2

Edit

As mentioned by chepner in the comments below, I naively misunderstood the bc programming and actually can view the created directories with

ls -a

This problem was solved elsewhere (link below), but I thought I'd include my own problem to help round out the question with background context. One can also just skip to the question further below.

Background

I have the following:

#!/bin/bash


##############################################################################

odir=$PWD

for (( i=0; i<=5; i++ )) ;
do

R=$(echo "scale=2;0.8+(0.1*$i)" |bc -l)

R1=$(echo "scale=2;0.5*($R)" |bc -l)

mkdir -p $odir/$R/rhf/
cd $odir/$R/rhf/

cp $odir/x.inp $odir/run

done

My output creates directories:

1.0 1.1 1.2 1.3

Directories 0.8 and 0.9 are not made. Therefore my problem involves the variable R:

    R=$(echo "scale=2;0.8+(0.1*$i)" |bc -l)

Directories with a "leading zero" (0.8 and 0.9) are not being printed.

Solution

This problem was solved in another question here.

In particular, for those interested in the solution, adapted from the second response in the link from potong, is:

 R=$(echo "scale=2;x=0.1 + 0.1; if(x<1) print 0; x" | bc

Question

I was wondering if there's any particular reason why bc cannot print the leading zero. Is it a bug, or does it result from something more fundamental? As a nooby in programming, is this error common and something I can expect to encounter again in the future?
=====
◆ Complete the following
(a) According to the post about bc and leading zeros, which command lets the author view the created directories?
(b) List every directory that the post about bc and leading zeros names in the line right after "My output creates directories:".

◆ Data provided
=====
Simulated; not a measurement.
{"formula": "Sr4Ca4Mn5Fe3O24", "space_group": "P1", "property": "band gap", "method": {"name": "HSE06, without phonons or spin–orbit coupling", "program": "dft", "known_error": "In our tests HSE06 and r²SCAN disagreed on which magnets are half-metals, as on Co₂MnSi and Co₂FeSi, and we have no test of one spin's gap against measurement."}, "notes": ["HSE06 exaggerates a metal's splitting of the spins, and can make a half-metal of one that really has no such gap, or no moments.", "The calculation keeps the crystal's symmetry, so it could miss a gap that needs orbitals or charges to order, or atoms to pair.", "The remaining notes are on the crystal's structure and ground state.", "r²SCAN+U can choose the wrong magnetic order, or give one to a crystal that really has none."], "caution": "The crystal's structure or ground state is in some doubt; see the notes after the results.", "structure": {"cell": {"a": 7.559, "b": 7.567, "c": 7.591, "alpha": 89.98, "beta": 90.01, "gamma": 90.03}, "sites": [["Sr", "1a", 0, 0, 0], ["Sr", "1a", -0.0009, 0.5009, 0.4954], ["Sr", "1a", 0.5008, 0.5005, -0.0158], ["Sr", "1a", 0.5015, 0.5008, 0.4853], ["Ca", "1a", 0.5035, 0.9994, 0.4866], ["Ca", "1a", 0.5036, 0.9991, 0.9866], ["Ca", "1a", 0.9972, 0.5008, 0.9891], ["Ca", "1a", 1.0012, 0.9997, 0.5102], ["Mn", "1a", 0.251, 0.2479, 0.7436], ["Mn", "1a", 0.2511, 0.7524, 0.7435], ["Mn", "1a", 0.7514, 0.7527, 0.2424], ["Mn", "1a", 0.7504, 0.2481, 0.7435], ["Mn", "1a", 0.7505, 0.7525, 0.7434], ["Fe", "1a", 0.2505, 0.2478, 0.2423], ["Fe", "1a", 0.2503, 0.7524, 0.2421], ["Fe", "1a", 0.7514, 0.248, 0.2427], ["O", "1a", 0.0003, 0.7465, 0.7178], ["O", "1a", 0.0012, 0.2539, 0.7172], ["O", "1a", 0.0027, 0.2174, 0.2719], ["O", "1a", 0.2619, 0.5, 0.7211], ["O", "1a", 0.2279, 0.4999, 0.2603], ["O", "1a", 0.2766, 0.2203, 0.4962], ["O", "1a", 0.2744, 0.7786, 0.4952], ["O", "1a", 0.2204, 0.2768, 0.9904], ["O", "1a", 0.2217, 0.7253, 0.9913], ["O", "1a", 0.2823, 0.0005, 0.2132], ["O", "1a", 0.241, 0.0004, 0.7691], ["O", "1a", 0.4987, 0.2703, 0.2227], ["O", "1a", 0.5004, 0.2332, 0.771], ["O", "1a", 0.501, 0.7672, 0.7702], ["O", "1a", 0.5016, 0.7294, 0.2223], ["O", "1a", 0.7606, -0.0002, 0.7641], ["O", "1a", 0.7179, 0.9985, 0.2177], ["O", "1a", 0.7273, 0.2261, 0.4953], ["O", "1a", 0.7779, 0.2709, 0.9909], ["O", "1a", 0.7783, 0.7291, 0.9923], ["O", "1a", 0.7262, 0.7748, 0.494], ["O", "1a", 0.7747, 0.502, 0.2561], ["O", "1a", 0.7403, 0.5007, 0.7251], ["O", "1a", 0.9994, 0.7844, 0.2724]], "relaxed_in": "r²SCAN+U (U = 1.7 eV on Mn and 2.5 eV on Fe)", "starting_structure": "a calculated one from the Materials Project"}, "values": {"band_gap_eV": 0.0, "gap_of_one_spin_eV": 2.24, "sizes_of_the_largest_moments_within_atomic_spheres_μB": {"Fe": 3.54, "Mn": 2.74}}, "ground_state": {"method": "r²SCAN+U", "program": "dft", "energy_above_hull_meV_per_atom": 38, "band_gap_eV": 0.0, "magnetic_order": "ferrimagnetic", "kind_of_order_is_decided_in_this_method": false}, "notes_on_the_results": {"notes": ["It is a half-metal in HSE06: the minority spin has a gap of 2.24 eV, with the Fermi level about 0.7 eV above the gap's lower edge.", "In r²SCAN+U it is a half-metal too.", "The remaining notes are on the crystal's structure and ground state.", "The magnetic order is undecided, since the lowest states are too close to rank with confidence.", "The crystal comes out as a metal with its U, which suits insulators: a U favours moments, and an order of charges or orbitals that would open a gap can be missed."]}, "run_times": {"this_property": ["HSE06 single point with band energies, 2 runs (40 atoms, 36 k-points, bands at 11 k-points, spin-polarised): 3.3 to 3.8 min each on 32 vCPUs (AMD EPYC).", "PBEsol+U single point, 6 runs (40 atoms, 8 k-points, spin-polarised): 38 to 52 s each on 4 vCPUs (Intel Xeon), summing to 4.8 min.", "PBEsol+U search for the lowest filling of the orbitals (40 atoms, 8 k-points, spin-polarised, light settings): 2.4 min on 4 vCPUs (Intel Xeon).", "Together these used 4.3 vCPU-hours."]}}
=====
◆ List of answers
(a) ls -a

(b) 1.0, 1.1, 1.2, 1.3